*TASK TO COMPLETE*. Go through the data below. Pull out every line that has the word "given".

*PROVIDED RECORDS*.
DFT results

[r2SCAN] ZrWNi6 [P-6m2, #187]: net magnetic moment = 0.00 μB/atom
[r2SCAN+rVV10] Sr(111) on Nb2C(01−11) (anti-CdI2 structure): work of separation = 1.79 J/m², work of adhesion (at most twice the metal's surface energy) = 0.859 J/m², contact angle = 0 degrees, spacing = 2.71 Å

---

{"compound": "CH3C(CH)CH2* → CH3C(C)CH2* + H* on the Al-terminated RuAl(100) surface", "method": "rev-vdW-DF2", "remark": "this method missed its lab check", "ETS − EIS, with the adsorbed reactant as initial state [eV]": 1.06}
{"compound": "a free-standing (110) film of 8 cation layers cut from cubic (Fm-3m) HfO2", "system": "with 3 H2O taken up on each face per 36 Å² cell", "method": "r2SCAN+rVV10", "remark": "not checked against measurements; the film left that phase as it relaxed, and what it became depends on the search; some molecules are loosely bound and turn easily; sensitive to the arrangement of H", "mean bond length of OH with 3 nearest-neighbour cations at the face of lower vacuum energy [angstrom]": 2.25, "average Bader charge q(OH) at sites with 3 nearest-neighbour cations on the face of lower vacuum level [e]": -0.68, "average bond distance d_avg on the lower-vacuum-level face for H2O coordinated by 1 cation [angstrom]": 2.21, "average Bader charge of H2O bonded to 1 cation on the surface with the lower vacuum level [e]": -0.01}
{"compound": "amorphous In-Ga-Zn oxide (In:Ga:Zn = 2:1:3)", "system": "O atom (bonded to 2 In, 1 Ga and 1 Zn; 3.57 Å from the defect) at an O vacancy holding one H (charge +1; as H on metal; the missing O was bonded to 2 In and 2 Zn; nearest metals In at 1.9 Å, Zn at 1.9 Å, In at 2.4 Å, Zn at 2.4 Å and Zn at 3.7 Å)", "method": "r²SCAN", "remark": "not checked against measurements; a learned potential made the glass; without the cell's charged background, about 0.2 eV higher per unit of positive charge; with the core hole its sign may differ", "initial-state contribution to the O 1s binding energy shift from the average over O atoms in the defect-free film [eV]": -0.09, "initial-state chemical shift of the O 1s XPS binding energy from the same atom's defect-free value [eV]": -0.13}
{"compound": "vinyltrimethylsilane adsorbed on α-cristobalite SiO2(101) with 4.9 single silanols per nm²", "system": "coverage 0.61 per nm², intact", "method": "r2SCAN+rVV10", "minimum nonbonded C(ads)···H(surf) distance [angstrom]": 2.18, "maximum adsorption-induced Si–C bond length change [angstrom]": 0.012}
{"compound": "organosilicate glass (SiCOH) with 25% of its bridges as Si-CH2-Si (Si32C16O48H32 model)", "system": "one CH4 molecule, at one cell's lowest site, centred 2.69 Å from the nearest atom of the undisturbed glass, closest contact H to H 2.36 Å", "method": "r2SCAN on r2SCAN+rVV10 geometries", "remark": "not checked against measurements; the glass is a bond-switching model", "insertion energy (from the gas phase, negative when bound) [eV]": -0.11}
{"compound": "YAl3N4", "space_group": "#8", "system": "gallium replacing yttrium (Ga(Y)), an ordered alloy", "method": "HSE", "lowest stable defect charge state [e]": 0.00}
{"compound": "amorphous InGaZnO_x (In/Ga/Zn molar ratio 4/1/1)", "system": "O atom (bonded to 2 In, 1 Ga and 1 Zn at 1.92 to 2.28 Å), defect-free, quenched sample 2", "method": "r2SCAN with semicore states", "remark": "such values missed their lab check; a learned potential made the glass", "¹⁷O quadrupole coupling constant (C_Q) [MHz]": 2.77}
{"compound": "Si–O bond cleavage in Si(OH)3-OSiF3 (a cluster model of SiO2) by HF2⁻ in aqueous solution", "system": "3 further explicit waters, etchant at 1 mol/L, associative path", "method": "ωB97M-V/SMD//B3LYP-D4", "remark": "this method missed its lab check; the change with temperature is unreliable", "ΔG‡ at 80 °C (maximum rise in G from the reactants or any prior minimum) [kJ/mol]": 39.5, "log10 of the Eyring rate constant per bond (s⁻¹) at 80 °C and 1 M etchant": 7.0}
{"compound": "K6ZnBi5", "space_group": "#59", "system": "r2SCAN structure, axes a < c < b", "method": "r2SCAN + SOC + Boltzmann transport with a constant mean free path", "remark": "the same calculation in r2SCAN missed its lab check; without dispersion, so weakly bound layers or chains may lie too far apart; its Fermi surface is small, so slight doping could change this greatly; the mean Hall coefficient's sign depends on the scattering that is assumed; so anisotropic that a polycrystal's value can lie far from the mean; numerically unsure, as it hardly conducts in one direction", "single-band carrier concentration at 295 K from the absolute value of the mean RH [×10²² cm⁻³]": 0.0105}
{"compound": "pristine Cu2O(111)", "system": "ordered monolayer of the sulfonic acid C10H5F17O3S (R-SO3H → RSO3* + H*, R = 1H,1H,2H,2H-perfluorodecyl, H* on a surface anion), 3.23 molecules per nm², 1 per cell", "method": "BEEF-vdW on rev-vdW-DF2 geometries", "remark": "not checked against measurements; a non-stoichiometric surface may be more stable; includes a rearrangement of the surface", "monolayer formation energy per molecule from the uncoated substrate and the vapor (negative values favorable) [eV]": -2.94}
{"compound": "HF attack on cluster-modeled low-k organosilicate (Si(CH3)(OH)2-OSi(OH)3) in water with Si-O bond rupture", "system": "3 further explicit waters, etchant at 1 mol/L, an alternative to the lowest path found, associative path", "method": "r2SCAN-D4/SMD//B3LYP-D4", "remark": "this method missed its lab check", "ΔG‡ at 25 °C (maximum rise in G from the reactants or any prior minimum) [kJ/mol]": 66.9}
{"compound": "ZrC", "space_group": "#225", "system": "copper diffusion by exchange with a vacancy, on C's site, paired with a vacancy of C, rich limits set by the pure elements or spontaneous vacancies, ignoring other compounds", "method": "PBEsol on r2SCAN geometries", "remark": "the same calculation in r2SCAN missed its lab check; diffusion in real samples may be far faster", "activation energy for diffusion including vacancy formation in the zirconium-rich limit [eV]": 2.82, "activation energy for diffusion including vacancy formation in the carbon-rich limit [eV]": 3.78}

* * *

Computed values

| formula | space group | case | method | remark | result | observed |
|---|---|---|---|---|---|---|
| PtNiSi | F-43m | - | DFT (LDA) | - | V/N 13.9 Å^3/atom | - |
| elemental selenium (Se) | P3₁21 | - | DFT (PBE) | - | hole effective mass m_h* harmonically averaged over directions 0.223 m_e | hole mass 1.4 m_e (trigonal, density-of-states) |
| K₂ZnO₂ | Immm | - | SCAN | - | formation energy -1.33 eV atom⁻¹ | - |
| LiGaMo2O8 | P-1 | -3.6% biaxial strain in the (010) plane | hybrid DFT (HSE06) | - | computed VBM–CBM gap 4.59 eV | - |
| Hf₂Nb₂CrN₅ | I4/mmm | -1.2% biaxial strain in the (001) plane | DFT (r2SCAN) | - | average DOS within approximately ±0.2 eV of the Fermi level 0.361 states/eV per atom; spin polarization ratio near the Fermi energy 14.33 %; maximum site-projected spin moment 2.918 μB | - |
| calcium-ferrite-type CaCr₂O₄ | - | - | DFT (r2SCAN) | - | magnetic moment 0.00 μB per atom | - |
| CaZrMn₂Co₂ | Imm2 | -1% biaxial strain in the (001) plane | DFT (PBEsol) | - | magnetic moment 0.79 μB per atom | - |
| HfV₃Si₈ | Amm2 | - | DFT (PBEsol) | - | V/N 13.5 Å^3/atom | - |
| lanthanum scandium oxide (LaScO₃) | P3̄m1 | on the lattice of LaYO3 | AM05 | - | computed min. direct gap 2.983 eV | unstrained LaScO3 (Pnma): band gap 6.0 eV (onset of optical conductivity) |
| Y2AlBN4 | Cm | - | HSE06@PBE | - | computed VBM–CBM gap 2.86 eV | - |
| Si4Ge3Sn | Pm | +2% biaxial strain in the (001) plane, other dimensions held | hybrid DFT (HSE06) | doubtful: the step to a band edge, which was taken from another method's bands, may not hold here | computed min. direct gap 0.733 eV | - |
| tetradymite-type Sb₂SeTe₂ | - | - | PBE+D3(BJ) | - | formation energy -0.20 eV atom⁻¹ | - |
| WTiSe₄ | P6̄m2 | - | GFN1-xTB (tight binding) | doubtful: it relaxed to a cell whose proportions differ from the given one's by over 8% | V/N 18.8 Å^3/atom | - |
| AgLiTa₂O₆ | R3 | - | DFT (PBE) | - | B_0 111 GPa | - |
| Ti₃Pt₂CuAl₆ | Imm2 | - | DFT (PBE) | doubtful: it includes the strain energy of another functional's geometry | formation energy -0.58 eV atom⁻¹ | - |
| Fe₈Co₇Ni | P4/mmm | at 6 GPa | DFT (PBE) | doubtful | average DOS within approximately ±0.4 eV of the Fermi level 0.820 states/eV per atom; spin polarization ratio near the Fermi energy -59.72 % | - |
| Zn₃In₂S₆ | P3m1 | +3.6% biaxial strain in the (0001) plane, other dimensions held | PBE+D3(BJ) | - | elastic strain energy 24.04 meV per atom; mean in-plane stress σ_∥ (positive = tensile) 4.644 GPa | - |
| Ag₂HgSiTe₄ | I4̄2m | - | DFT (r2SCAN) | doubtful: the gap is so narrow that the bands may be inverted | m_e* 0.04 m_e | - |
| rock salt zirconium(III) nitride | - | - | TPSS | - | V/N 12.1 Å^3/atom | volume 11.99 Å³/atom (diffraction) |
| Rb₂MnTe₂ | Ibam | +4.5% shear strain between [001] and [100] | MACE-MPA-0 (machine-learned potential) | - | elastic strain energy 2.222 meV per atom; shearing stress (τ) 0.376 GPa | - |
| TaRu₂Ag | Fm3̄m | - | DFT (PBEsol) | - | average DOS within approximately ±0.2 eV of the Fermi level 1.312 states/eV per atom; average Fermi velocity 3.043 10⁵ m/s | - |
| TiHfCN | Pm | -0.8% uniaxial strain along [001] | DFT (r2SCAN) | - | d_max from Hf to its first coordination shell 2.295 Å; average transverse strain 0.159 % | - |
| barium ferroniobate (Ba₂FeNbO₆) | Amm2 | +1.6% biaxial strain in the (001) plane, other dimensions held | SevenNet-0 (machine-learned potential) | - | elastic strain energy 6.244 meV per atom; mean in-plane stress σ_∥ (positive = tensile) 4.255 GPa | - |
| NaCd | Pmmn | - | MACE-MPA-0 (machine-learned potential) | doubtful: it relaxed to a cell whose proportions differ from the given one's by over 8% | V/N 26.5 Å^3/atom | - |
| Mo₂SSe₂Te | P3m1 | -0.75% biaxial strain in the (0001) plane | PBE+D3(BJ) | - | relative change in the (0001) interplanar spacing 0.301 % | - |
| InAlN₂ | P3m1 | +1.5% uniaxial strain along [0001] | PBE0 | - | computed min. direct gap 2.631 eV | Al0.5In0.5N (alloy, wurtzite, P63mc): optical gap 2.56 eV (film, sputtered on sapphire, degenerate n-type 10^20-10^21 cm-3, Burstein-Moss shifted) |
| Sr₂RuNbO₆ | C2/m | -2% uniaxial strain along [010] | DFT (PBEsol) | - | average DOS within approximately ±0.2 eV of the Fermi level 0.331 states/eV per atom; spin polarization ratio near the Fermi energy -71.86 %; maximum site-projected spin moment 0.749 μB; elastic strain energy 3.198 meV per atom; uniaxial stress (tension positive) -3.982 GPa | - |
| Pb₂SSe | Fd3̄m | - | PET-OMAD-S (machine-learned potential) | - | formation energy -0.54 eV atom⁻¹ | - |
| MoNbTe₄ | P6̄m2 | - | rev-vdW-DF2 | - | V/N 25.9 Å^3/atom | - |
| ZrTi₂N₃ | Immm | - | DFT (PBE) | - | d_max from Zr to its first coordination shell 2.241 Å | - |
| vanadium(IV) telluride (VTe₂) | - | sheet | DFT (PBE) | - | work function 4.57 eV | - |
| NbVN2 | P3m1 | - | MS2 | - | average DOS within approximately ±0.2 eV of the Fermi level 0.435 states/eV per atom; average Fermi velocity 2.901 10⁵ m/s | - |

*WRITTEN RESPONSE*.
| WTiSe₄ | P6̄m2 | - | GFN1-xTB (tight binding) | doubtful: it relaxed to a cell whose proportions differ from the given one's by over 8% | V/N 18.8 Å^3/atom | - |
| NaCd | Pmmn | - | MACE-MPA-0 (machine-learned potential) | doubtful: it relaxed to a cell whose proportions differ from the given one's by over 8% | V/N 26.5 Å^3/atom | - |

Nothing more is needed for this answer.